Using condition u(a,t) = 0

Hence, $C_2sin(px)e^{-c^2p^2t} = 0$

But actually it is not equal to zero to get the desired solution

then, $sin(px) = 0$

$pa = n\pi$

Hence, $p = \dfrac{n\pi}{a}$

Putting the value of p in above equation, we get

$u(x,t) = C_2sin{\dfrac{n\pi x}{a}}e^-\dfrac{n^2\pi^2kt}{a^2}$

where, n = 0,1,2,3.....

$u(x,t) = \sum_{1}^{\infin}b_nsin{\dfrac{n\pi x}{a}}e^-{\dfrac{n^2\pi^2kt}{a^2}}$ .......(A)
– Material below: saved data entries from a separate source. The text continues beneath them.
Computed values

| crystal | symmetry | system | theory | remark | result |
|---|---|---|---|---|---|
| tetragonal Pt3Sb | I4/mmm | DFT-r2SCAN optimised crystal structure | PBEsol + Boltzmann transport with a constant mean free path | the same calculation in r2SCAN missed its lab check; so anisotropic that a polycrystal's value can lie far from the mean | ordinary Hall effect (OHE) coefficient in a weak a-axis magnetic field at 295 K (negative for electrons) 9.58 ×10⁻¹⁰ m³/C; ordinary weak-field Hall coefficient at 295 K with the field along the c axis (negative for electron-like carriers) 8.50 ×10⁻¹⁰ m³/C; ordinary Hall coefficient R0 in the weak-field limit at 295 K, averaged over directions (negative for electron-like carriers) 9.22 ×10⁻¹⁰ m³/C |
| α-cristobalite SiO2(101) with a single-silanol density of 4.9 × 10^14 cm⁻² | - | etch step (*NH)3SiF + HF(g) → (*NH)2SiF2 + *NH2 (HF breaking the Si-N back bond; NH in place of three of the site's O neighbours), 1.63 nm^2 surface supercell | r2SCAN+rVV10 | - | zero-point correction to the activation barrier from the adsorbed state -0.03 eV; zero-point vibrational energy correction to the TS energy, with separated reactants as the zero of energy 0.05 eV; zero-point correction to the adsorption energy before reaction 0.08 eV; ΔZPE of reaction (separated reactants → product) 0.13 eV |
| anatase titanium dioxide | - | vacancy-assisted diffusion of substitutional Si on Ti sites, path: the lowest for long-range travel along one line, charge -4 | DFT (PBEsol) | not checked against measurements | migration energy ΔEm 2.17 eV |
| clean GaAs (110) | - | reaction Al (adatom) + Ga (top layer) → Al (top layer) + Ga (adatom) (an adatom's exchange into the top layer), periodic surface cell, 1.35 nm² | r2SCAN+rVV10 | - | ZPVE correction to the activation barrier -0.01 eV; ZPE correction to the reaction energy 0.01 eV |
| the transition state of the gas-phase ligand exchange In(CH3)3 + SiH2Cl2 → In(CH3)2Cl + SiH2ClCH3 | - | singlet path | ωB97X-D3(BJ) | - | r(In–C) for the bond being broken 2.50 Å; Mayer bond order (MBO) of the In–C bond being broken 0.32; r(Si–Cl) for the bond being broken 2.24 Å; Mayer bond order (MBO) of the Si–Cl bond being broken 0.75; incipient In–Cl bond distance 2.53 Å; In–Cl Mayer bond order (forming bond) 0.45 |
| 3C-silicon carbide | - | N interstitial | DFT (r2SCAN) | this charge state isn't settled | Q_Bader(N), q = +1 -1.79 e |
| bixbyite indium oxide | - | Au atom occupying an In lattice site, 1 × 10²⁰ cm⁻³ defects in the +2 charge state on S6 indium sites, excluding phonon scattering by free carriers | HSE06 (partly with r2SCAN force constants) + T-matrix and Boltzmann transport | the same calculation in r2SCAN missed its lab check on dopants that give free carriers; the defect's scattering is probably a little low | 200 K lattice thermal conductivity 18.9 W/(m K); 400 K lattice thermal conductivity 8.68 W/(m K); 600 K lattice thermal conductivity 5.94 W/(m K) |
| aqueous reaction H2O + H16O2Si10 (SMILES O[Si]1(O)[SiH]2[SiH2][SiH]3[SiH2][SiH]([SiH2]2)[SiH2][SiH]1[SiH2]3) → H18O3Si10 (SMILES O[Si](O)(O)[SiH]1[SiH2][SiH]2[SiH2][SiH2][SiH2][SiH]([SiH2]2)[SiH2]1) | - | non-ionized species at 1 mol·L⁻¹ in pure water, solvent not modeled explicitly | r2SCAN-D4/SMD//B3LYP-D4 | checked against only a few measurements | Gibbs free energy of reaction at 25 °C -73.4 kJ mol⁻¹ |
| decomposition of *N2 to 2 *N over tetragonal WSi2(112) with silicon termination | - | - | harmonic transition-state theory on r2SCAN+rVV10//rev-vdW-DF2 | the same calculation in rev-vdW-DF2 missed its lab check on barriers; the surface itself rearranges | log10(kf/s⁻¹) at 200 °C -1.1; log10(kf/s⁻¹) at 300 °C 0.6; log10(kf/s⁻¹) at 400 °C 1.9; 300 °C reverse rate constant per site at unit coverages, log10(k/s⁻¹) -12.5; reactive sticking coefficient at 300 °C (log10) -11.5 |
| gas-phase reaction Hf(OiPr)4 → Hf(OH)(OiPr)3 + propene | - | - | transition-state theory on PBE0-D3(BJ) | not checked against measurements | log10 of the high-pressure-limit rate constant in s⁻¹ at 200 °C -15.5; log10 of the high-pressure-limit rate constant in s⁻¹ at 300 °C -10.3; log10 of the high-pressure-limit rate constant in s⁻¹ at 400 °C -6.7 |
| V_O with added H near the a-Al2O3/a-InGa3Zn2O8 interface | - | 4.9 Å deep in a-InGa3Zn2O8, measured from interface 1 | DFT (r2SCAN) | one site in one model; a lower structure may be missing; the passivant doesn't stay bonded at the defect; includes a wider rearrangement of the stack; its depth differs with its charge; not checked against measurements | binding energy with respect to atomic H (positive = exothermic binding) at EF = EV of amorphous InGa3Zn2O8 4.77 eV; detachment energy of hydrogen as a free atom when the Fermi level lies at midgap of amorphous InGa3Zn2O8 3.92 eV; hydrogen binding energy (positive when bound, relative to the free atom) for EF at the bottom of the conduction band of amorphous InGa3Zn2O8 3.06 eV |
| one Co atom on free-standing monolayer h-BN with a Stone-Wales defect | - | where it lands from below | r2SCAN+rVV10 | the atom heals the defect | QB(Co) 0.14 e; Hirshfeld spin moment of Co 2.60 μ_B; total magnetization 3 μ_B; minimum Co–B distance 2.01 Å |
| a-HfO2 (6.7 OH/nm²) | - | reaction HfCl4 → HfCl3* + Cl* at a full inhibitor layer of aniline (bound by aniline + OH* → C6H6N* + H2O; 4.2 per nm²), 1.19 nm² surface unit cell, gas-phase pressure of 10 Pa | transition-state theory on ωB97M-V//r2SCAN+rVV10 | not checked against measurements; an unconfirmed saddle; one patch of a glass that a learned potential made; other bonds change too; the product can fall back, so it assumes a further step that takes 1 s; with estimated vibrations | log10(net TOF / s⁻¹) at 150 °C, without competing reactions -20.5; log10(net TOF / s⁻¹) at 250 °C, without competing reactions -19.2; log10(net TOF / s⁻¹) at 350 °C, without competing reactions -18.3 |
| hydroxylated wurtzite ZnO(0001) surface at a bridging OH coverage of 5.6 nm⁻² | - | band of the skeletal bend at Mo bonded to Cl and four O (mixed with the Zn-O stretch of OH bonded to Mo and Zn; the lower in wavenumber of 2 such; one mode per cell) at the reacting site after the step O-H* + MoO2Cl2 → O-MoO2Cl* + HCl, supercell cross-section 1.1 nm² | rev-vdW-DF2 | not checked against measurements; the slab has an unscreened polarization field; the product may have lower forms | IR intensity per cell with the field normal to the surface 4.1 km/mol |
| gas-phase dissociative electron attachment e⁻ + Ir(acac)(C2H4) → Ir(C2H4) + acac⁻ | - | acac: acetylacetonato | r2SCAN-D4//ωB97X-D3(BJ) | not checked against measurements | reaction threshold energy from thermochemistry at 0 K 1.12 eV |
| tetragonal polymorph of Hf0.75Zr0.25O2 (P42/nmc) | - | stress-free, Hf24Zr8O64 SQS supercell, one configuration | DFT (r2SCAN) | the same calculation in r2SCAN+rVV10 missed its lab check; functionals disagree widely | mean static dielectric constant at fixed strain 96.3; smallest principal component of the clamped static dielectric tensor 17.1; intermediate principal static dielectric constant at constant strain 132.1; largest principal low-frequency dielectric constant, clamped (fixed strain) 139.7 |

At the transition-state theory on PBEsol with r2SCAN+rVV10's prefactor level, a single Ir adatom on the Ir_0.75In_0.25 surface alloy on Ir(111) (alloyed in the top layer only) (remark: not checked against measurements; the added element's arrangement is assumed) shows an adatom hop rate per path along the easy diffusion direction at 25 °C of 3.4e-06 s⁻¹, an adatom hop rate per path along the easy diffusion direction at 100 °C of 0.012 s⁻¹, an adatom hop rate per path along the easy diffusion direction at 250 °C of 120 s⁻¹ and an adatom hop rate per path along the easy diffusion direction at 400 °C of 21000 s⁻¹. According to transition-state theory on RPBE with r2SCAN+rVV10's prefactor, one adsorbed Mn atom on the bare (100) surface of TiN (remark: the same calculation in r2SCAN+rVV10 missed its lab check on barriers; the program warned about an electronic state) has an adatom hop rate per path along the easy diffusion direction at 25 °C of 3.4e+08 s⁻¹, an adatom hop rate per path along the easy diffusion direction at 100 °C of 1.8e+09 s⁻¹, an adatom hop rate per path along the easy diffusion direction at 250 °C of 1.3e+10 s⁻¹ and an adatom hop rate per path along the easy diffusion direction at 400 °C of 3.7e+10 s⁻¹. At the transition-state theory on PBEsol with r2SCAN+rVV10's prefactor level, a single Mo adatom on Mo(110) under 3% of biaxial tension (remark: not checked against measurements) shows an adatom hop rate per path along the easy diffusion direction at 25 °C of 76 s⁻¹, an adatom hop rate per path along the easy diffusion direction at 100 °C of 9200 s⁻¹, an adatom hop rate per path along the easy diffusion direction at 250 °C of 2.2e+06 s⁻¹ and an adatom hop rate per path along the easy diffusion direction at 400 °C of 4.6e+07 s⁻¹. At the transition-state theory on r2SCAN+rVV10 level, a single copper adatom on Cu(110) under a 1.5% biaxial tensile strain (remark: not checked against measurements) shows an adatom hop rate per path along the easy diffusion direction at 25 °C of 2.5e+07 s⁻¹, an adatom hop rate per path along the easy diffusion direction at 100 °C of 2.5e+08 s⁻¹, an adatom hop rate per path along the easy diffusion direction at 250 °C of 3.4e+09 s⁻¹ and an adatom hop rate per path along the easy diffusion direction at 400 °C of 1.5e+10 s⁻¹. At the transition-state theory on HSE06//r2SCAN+rVV10 level, a single Mo adatom on monolayer 1T-SnS2 (remark: the same calculation in r2SCAN+rVV10 missed its lab check on barriers; functionals disagree on its spin; the prefactor is assumed, and may be tenfold off) shows an adatom hop rate per path along the easy diffusion direction at 25 °C of 1.1e-18 s⁻¹, an adatom hop rate per path along the easy diffusion direction at 100 °C of 2e-12 s⁻¹, an adatom hop rate per path along the easy diffusion direction at 250 °C of 3.2e-05 s⁻¹ and an adatom hop rate per path along the easy diffusion direction at 400 °C of 0.33 s⁻¹. According to transition-state theory on PBEsol with r2SCAN+rVV10's prefactor, a single W adatom on the W_0.75Ta_0.25 surface alloy on W(110) (alloyed in the top layer only) (remark: not checked against measurements; the added element's arrangement is assumed) has an adatom hop rate per path along the easy diffusion direction at 25 °C of 4e-15 s⁻¹, an adatom hop rate per path along the easy diffusion direction at 100 °C of 9.4e-10 s⁻¹, an adatom hop rate per path along the easy diffusion direction at 250 °C of 0.0013 s⁻¹ and an adatom hop rate per path along the easy diffusion direction at 400 °C of 3.1 s⁻¹. According to transition-state theory on r2SCAN+rVV10, a single Ru adatom on Ru(0001) at an N coverage of 0.25 ML (remark: not checked against measurements; functionals disagree on its spin; the slab's magnetism may be an artefact; the added element's arrangement is assumed; the prefactor is assumed, and may be tenfold off) has an adatom hop rate per path along the easy diffusion direction at 25 °C of 2.9e+08 s⁻¹, an adatom hop rate per path along the easy diffusion direction at 100 °C of 2.7e+09 s⁻¹, an adatom hop rate per path along the easy diffusion direction at 250 °C of 3.7e+10 s⁻¹ and an adatom hop rate per path along the easy diffusion direction at 400 °C of 1.7e+11 s⁻¹. At the transition-state theory on rev-vdW-DF2 with r2SCAN+rVV10's prefactor level, a single Rh adatom on bare wurtzite ZnO(10-10) (remark: the same calculation in r2SCAN+rVV10 missed its lab check on barriers) shows an adatom hop rate per path along the easy diffusion direction at 25 °C of 2.4e+07 s⁻¹, an adatom hop rate per path along the easy diffusion direction at 100 °C of 2.3e+08 s⁻¹, an adatom hop rate per path along the easy diffusion direction at 250 °C of 3e+09 s⁻¹ and an adatom hop rate per path along the easy diffusion direction at 400 °C of 1.2e+10 s⁻¹.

First-principles data

compound	symmetry	case	functional	remark	result	lab value
(100)-oriented CrBaO4 surface	#63	7.7 Å slab	v2-sregTM	-	computed bandgap energy 3.0 eV	bulk CrBaO4 (Pnma): band gap 2.6 eV
Cu5Co2	#139	-	GGA-PBEsol	-	frequency of the lowest Γ-point optical mode (negative values denote imaginary frequencies) 83.86 cm^-1	-
KLiS	P4/nmm	-	r²SCAN	-	cell volume per atom 22 Å³ per atom	-
ordered ScP0.5As0.5	#166	N-on-P substitution (N(P)), on 1 of 13 sublattice sites	PET-MAD-S 1.6 (machine-learned potential)	-	energy of substitution 0.6 eV	-
In7As2Sb5	#12	Si-on-As substitution (Si(As)), on 1 of 6 sublattice sites	GGA-PBEsol	doubtful: it relaxed to a cell whose proportions differ from the given one's by over 8%	electronic density of states near the Fermi level (within about 0.4 eV) 0.531 states/eV per atom	-
Ti2CuPt2	Fmm2	-	PET-OMat-S (machine-learned potential)	-	cell volume per atom 15 Å³ per atom	-
ordered SrS0.8Se0.2	#12	-	HSE	-	lattice constant a 14.27 Å; lattice parameter b 4.300 Å; c-axis lattice parameter 10.54 Å	-
NiZrB4	#65	Pt-on-Ni substitution (Pt(Ni)), on 1 of 4 sublattice sites	MS-PBEl	doubtful: it includes the strain energy of another functional's geometry	energy of substitution 0.9 eV	-
Cu2NiMo	#99	Pt-on-Ni substitution (Pt(Ni)), on 1 of 8 sublattice sites	GGA-PBEsol	-	electronic density of states near the Fermi level (within about 0.4 eV) 0.663 states/eV per atom	-
In2Ga2S3Se	Cm	sheet, 1 layer	SevenNet-0+D3(BJ) (machine-learned potential)	-	cleavage energy E_cl 0.3 J m⁻²	-
(100)-oriented Ag2CaGeS4 surface	#23	16.9 Å slab	r²SCAN	-	mean NN distance 2.395 Å; distance between the top and bottom atomic planes of the slab 16.40 Å; smallest interatomic separation 2.214 Å	-
γ-InSe	#160	Nb-on-Se substitution (Nb(Se)) (site 1 of 2), on 1 of 14 sublattice sites	PBEsol+DMFT	-	largest paramagnetic-state d-shell local moment at long times 1.291 μB; largest instantaneous d-electron local moment 2.007 μB	-
AuCu4	I4/mmm	-	PET-OMat-S (machine-learned potential)	-	frequency of the lowest Γ-point optical mode (negative values denote imaginary frequencies) 77.89 cm^-1	-
TlRuF6	#148	-	r2SCAN+rVV10	-	maximum local spin moment 1.817 μB	-
TaRhSi	Pnma	Ag substituting for Rh, 25% Ag	HSE	-	electronic density of states near the Fermi level (within about 0.4 eV) 0.325 states/eV per atom	-
ordered Zr0.75Ti0.25SiO4	#5	-	r²SCAN	-	formation enthalpy -3.3 eV per atom	-
(11-20)-oriented Co2RhMo surface	#156	8.0 Å slab	SOGGA	-	total magnetic moment per atom 0.9 μB/atom	-
(11-20)-oriented GaAcF6 surface	#166	3.6 Å slab	GGA-PBEsol	-	E_vac − E_CBM 2.9 eV	-
(010)-oriented ordered InP0.4As0.4Sb0.2 surface	#8	6.5 Å slab	PBEsol+D3	-	valence band maximum below the vacuum level 4.9 eV	-
ZnRh3La2P4	#115	neutral Rh vacancy defect (Vac(Rh)) (5-fold site), 30-site supercell, all Δμ = 0 relative to the elemental phases	r²SCAN	-	defect formation energy 2.1 eV	-
FeZr	#221	neutral Fe on the Zr site (Fe(Zr)), 32-atom supercell	GGA-PBEsol	-	electronic density of states near the Fermi level (within about 0.4 eV) 0.671 states/eV per atom; electron spin polarization in an energy window around E_F 8.67 %; total spin magnetic moment of the cell 5.928 μB; maximum local spin moment 2.954 μB	-
(100)-oriented CoYGe2 surface	#63	8.2 Å slab	r²SCAN	-	WF 3.8 eV	-
Bi4SnSc5	#87	As-on-Bi substitution (As(Bi)), on 1 of 12 sublattice sites	HSE	-	energy of substitution -1.2 eV	-
Cu4Zr3Si4	#12	Hf-on-Zr substitution (Hf(Zr)) (12-fold site), on 1 of 9 sublattice sites	r²SCAN	-	lattice constant a 7.477 Å; lattice parameter b 13.05 Å; c-axis lattice parameter 3.924 Å; mean dopant-site bond length (CN = 12) 2.843 Å; relative variation of the volume per atom -0.264 %	-
MnRuIn2Sn2	P4212	-	GGA-PBEsol	-	cell volume per atom 19 Å³ per atom	-
ordered Cd0.4Zn0.6S0.4Se0.6	#44	-	HSE	-	computed width of the largest electronic gap close to E_F 2.015 eV; computed HOMO-LUMO gap 2.015 eV	-
WTaAs3	C2/m	-	r2SCAN+SOC	doubtful: it includes the strain energy of another functional's geometry	formation enthalpy -0.2 eV per atom	-
A15 V3Sb	Pm-3n	Ge substituting for Sb, 1 in 8	PET-OMAD-S (machine-learned potential)	-	energy of substitution -0.4 eV	-
Ta3Mo3CN3	P4mm	W substituting for Mo (next to 2 N), 1 in 12	TM	doubtful: it includes the strain energy of another functional's geometry	energy of substitution 0.3 eV	-
Tl2O	#166	atomically thin sheet, thickness 1 layer	PET-MAD-S 1.6+D3(BJ) (machine-learned potential)	-	cleavage energy E_cl 0.3 J m⁻²	-
(010)-oriented Sr5BaO6 surface	#12	11.0 Å slab	SG4	doubtful: it includes the strain energy of another functional's geometry	surface energy per unit area 1.2 J m⁻²	-
TeS	#5	-	PET-OMAD-S+D3(BJ) (machine-learned potential)	doubtful: it relaxed to a cell whose proportions differ from the given one's by over 8%	cell volume per atom 25 Å³ per atom	-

Computed values

BaZnAsH (space group P3m1); DFT (PBEsol); elastic constant C33: 68.39 GPa; elastic constant C44: 42.43 GPa; Poisson's ratio (Hill average): 0.215; longitudinal speed of sound in a polycrystal: 4.215 km/s; transverse speed of sound in a polycrystal: 2.541 km/s; elastic Debye temperature: 309.0 K
Zr2Pd2Ag2InAl (space group P-4m2); DFT (PBEsol); elastic constant C33: 152.0 GPa; elastic constant C44: 63.76 GPa; Poisson's ratio (Hill average): 0.398; longitudinal speed of sound in a polycrystal: 4.534 km/s; transverse speed of sound in a polycrystal: 1.868 km/s; elastic Debye temperature: 242.6 K
CdRu2Al3 (space group P4/mmm); DFT (PBEsol); elastic constant C33: 145.0 GPa; elastic constant C44: 77.25 GPa; Poisson's ratio (Hill average): 0.258; longitudinal speed of sound in a polycrystal: 5.667 km/s; transverse speed of sound in a polycrystal: 3.237 km/s; elastic Debye temperature: 436.4 K
Ni2AuIn (space group P4/mmm); DFT (PBEsol); elastic constant C33: 208.1 GPa; elastic constant C44: 98.51 GPa; Poisson's ratio (Hill average): 0.326; longitudinal speed of sound in a polycrystal: 4.537 km/s; transverse speed of sound in a polycrystal: 2.304 km/s; elastic Debye temperature: 317.9 K
chalcopyrite CuInS2; r2SCAN meta-GGA; elastic constant C33: 97.00 GPa; elastic constant C44: 39.74 GPa; Poisson's ratio (Hill average): 0.335; longitudinal speed of sound in a polycrystal: 4.809 km/s; transverse speed of sound in a polycrystal: 2.394 km/s; elastic Debye temperature: 289.0 K; vs lab value: Debye temperature 273 K (roquesite, extrapolated to 0 K)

It is given that u(x,0) = f(x)

So, $f(x) = \sum_{1}^{\infin}b_nsin{\dfrac{n\pi x}{a}}$

then $b_n = \dfrac{2}{a}\int _{0}^{a}f(x)sin{\dfrac{n\pi x}{a}}dx$ (Using Fourier Sine Series)

Putting this value of $b_n$ in equation (A) we get the desired equation.

$u(x,t) = \sum_{1}^{\infin} \dfrac{2}{a}\int _{0}^{a}f(x)sin{\dfrac{n\pi x}{a}}dx (sin{\dfrac{n\pi x}{a}}e^-{\dfrac{n^2\pi^2kt}{a^2}})$